What you are asked to do: List every person with whom Raktim Mondal worked as an associate cinematographer, according to the article on his film work.

═══ Exercise text ═══

Raktim Mondal is a very unassuming young man who is actually a cinematographer who has shot many feature films in different languages (Hindi,Bengali, Assamese, Naga language, Nepali),TV commercials and documentaries with national and international collaborations (BBC, NHK-Japan, CCTV-China, Films Division, NFDC). He worked as a cinematographer with Indian directors like Ketan Mehta, Buddhadeb Dasgupta, Soojit Sirkar, R Balki, Haobam Paban Kumar and others. He also worked as an associate cinematographer with PC Sreeram, Sunny Joseph, Ranjan Palit and Kamaljeet Negi. He studied Motion Picture Photography at the SRFTI, Kolkata. He was nominated for best cinematography in documentary films at Madrid international film festival in 2015. He received the 6th Assam state film award 2015 for best cinematography in 2002. In 2022 he received six awards for best cinematography for a Bengali short film.

 

He makes his directorial debut with Bhaat Kaporer Swapno (Dreams for a Livelihood) in Bangla which is a short documentary on how the terrible onslaught of Amphan on a village in the Sundarbans where the life of a family traditionally living on fishing is destroyed by the floods completely. He alternates the narrative between the film’s subject Babu Mistry and his little daughter and her friend who, completely oblivious to the disaster that has impacted on their lives offer their own silent narrative of innocence.

 

 Image: film still

 

 

The Super Cyclonic Storm Amphan was an extremely powerful and catastrophic tropical cyclone that caused widespread damage in Eastern India, specifically in West Bengal and Odisha, and in Bangladesh, in May 2020. It was the strongest tropical cyclone to strike the Ganges Delta. It covers the period 16th May 2020 to 21st May 2020.

 

“I had no plans to make this film, after Cyclone Amphan, I spent about two months as an aid worker in the area with people and recorded every detail of their lives on camera.  I gradually fell in love with the roughness of nature. I have seen up close the inexorable struggle to survive in extremely adverse conditions. Maybe the strange beauty of people and adverse situations inspired me to make this film,” says Raktim who often visits the Sundarbans to do social work for the residents there in association with a NGO. He shot the entire film on an IPhone.

 

“I financed the entire film myself. It was very difficult but I managed to do it over the period of 15 long months. But I felt happy to have put in my small creative bit to spread the information about how Amphan has impacted on the lives of these very poor inhabitants whose lives are always threatened either by sudden floods, or, washing away the shores of the islands, or tiger attacks or all three,” he elaborates.  Crocodiles also have a merry day when the fishermen step into the waters to catch prawns and other fish.

═══ Information provided ═══

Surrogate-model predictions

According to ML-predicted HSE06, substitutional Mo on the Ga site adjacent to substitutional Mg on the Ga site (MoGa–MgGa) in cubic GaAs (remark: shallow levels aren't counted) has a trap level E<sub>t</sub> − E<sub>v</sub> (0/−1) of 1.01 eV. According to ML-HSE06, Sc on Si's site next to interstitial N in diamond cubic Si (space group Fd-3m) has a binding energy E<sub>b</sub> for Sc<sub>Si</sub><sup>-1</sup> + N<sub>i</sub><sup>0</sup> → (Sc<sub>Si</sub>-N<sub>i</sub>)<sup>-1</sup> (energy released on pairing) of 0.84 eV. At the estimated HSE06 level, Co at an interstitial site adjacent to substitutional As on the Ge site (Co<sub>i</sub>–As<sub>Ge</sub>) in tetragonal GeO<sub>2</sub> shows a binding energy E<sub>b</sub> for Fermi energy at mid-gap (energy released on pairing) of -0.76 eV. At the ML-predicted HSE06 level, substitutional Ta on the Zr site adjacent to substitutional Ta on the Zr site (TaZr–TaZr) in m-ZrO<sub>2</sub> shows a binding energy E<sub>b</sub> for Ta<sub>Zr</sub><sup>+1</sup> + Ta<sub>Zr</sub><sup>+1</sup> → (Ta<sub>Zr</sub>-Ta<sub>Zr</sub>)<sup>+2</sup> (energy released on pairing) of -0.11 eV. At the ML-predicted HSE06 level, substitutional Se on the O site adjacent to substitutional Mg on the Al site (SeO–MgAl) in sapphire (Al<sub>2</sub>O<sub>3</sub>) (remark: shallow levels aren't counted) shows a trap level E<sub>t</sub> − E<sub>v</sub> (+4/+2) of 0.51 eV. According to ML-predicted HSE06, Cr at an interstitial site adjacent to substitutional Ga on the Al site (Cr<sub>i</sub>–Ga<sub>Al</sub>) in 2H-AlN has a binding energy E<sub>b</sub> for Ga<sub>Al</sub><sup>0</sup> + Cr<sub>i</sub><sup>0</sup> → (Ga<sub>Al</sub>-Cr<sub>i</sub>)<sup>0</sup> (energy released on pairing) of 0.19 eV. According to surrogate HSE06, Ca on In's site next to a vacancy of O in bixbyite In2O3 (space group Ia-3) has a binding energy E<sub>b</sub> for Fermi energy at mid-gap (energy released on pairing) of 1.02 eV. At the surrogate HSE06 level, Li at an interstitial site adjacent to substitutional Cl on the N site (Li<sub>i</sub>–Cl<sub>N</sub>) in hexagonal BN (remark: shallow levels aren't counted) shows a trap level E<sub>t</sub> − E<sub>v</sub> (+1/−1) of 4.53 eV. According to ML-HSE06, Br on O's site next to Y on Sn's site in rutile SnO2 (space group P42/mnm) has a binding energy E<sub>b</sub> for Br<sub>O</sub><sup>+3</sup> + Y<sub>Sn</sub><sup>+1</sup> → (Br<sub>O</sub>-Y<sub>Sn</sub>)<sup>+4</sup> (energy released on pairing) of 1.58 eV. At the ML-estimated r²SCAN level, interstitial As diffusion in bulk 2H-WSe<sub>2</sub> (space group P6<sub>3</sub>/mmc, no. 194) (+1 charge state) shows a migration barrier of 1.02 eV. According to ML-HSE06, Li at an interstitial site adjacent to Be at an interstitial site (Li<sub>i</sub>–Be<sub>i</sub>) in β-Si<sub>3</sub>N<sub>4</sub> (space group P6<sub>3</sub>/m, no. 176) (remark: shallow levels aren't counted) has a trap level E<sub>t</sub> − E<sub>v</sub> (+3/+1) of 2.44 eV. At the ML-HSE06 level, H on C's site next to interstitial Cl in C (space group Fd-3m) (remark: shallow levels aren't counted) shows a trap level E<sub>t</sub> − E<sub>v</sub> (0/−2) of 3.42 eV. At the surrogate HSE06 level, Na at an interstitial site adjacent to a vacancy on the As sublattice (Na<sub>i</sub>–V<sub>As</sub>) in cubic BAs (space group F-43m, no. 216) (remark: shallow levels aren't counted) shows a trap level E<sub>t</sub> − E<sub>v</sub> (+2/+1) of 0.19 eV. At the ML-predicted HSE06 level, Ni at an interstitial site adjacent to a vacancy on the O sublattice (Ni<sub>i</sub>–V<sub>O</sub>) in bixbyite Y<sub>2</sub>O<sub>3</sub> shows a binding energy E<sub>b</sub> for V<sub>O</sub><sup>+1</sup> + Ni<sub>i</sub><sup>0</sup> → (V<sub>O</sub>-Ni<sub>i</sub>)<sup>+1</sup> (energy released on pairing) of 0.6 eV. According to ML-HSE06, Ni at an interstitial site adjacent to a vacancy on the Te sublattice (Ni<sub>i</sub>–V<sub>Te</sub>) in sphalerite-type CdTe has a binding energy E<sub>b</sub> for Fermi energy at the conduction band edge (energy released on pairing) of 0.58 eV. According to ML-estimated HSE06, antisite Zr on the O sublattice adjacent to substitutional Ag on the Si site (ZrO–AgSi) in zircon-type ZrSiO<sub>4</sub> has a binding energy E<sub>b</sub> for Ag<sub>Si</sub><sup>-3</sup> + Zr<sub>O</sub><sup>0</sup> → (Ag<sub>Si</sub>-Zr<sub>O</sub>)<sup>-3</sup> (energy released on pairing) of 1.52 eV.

═══

Response below: PC Sreeram, Sunny Joseph, Ranjan Palit and Kamaljeet Negi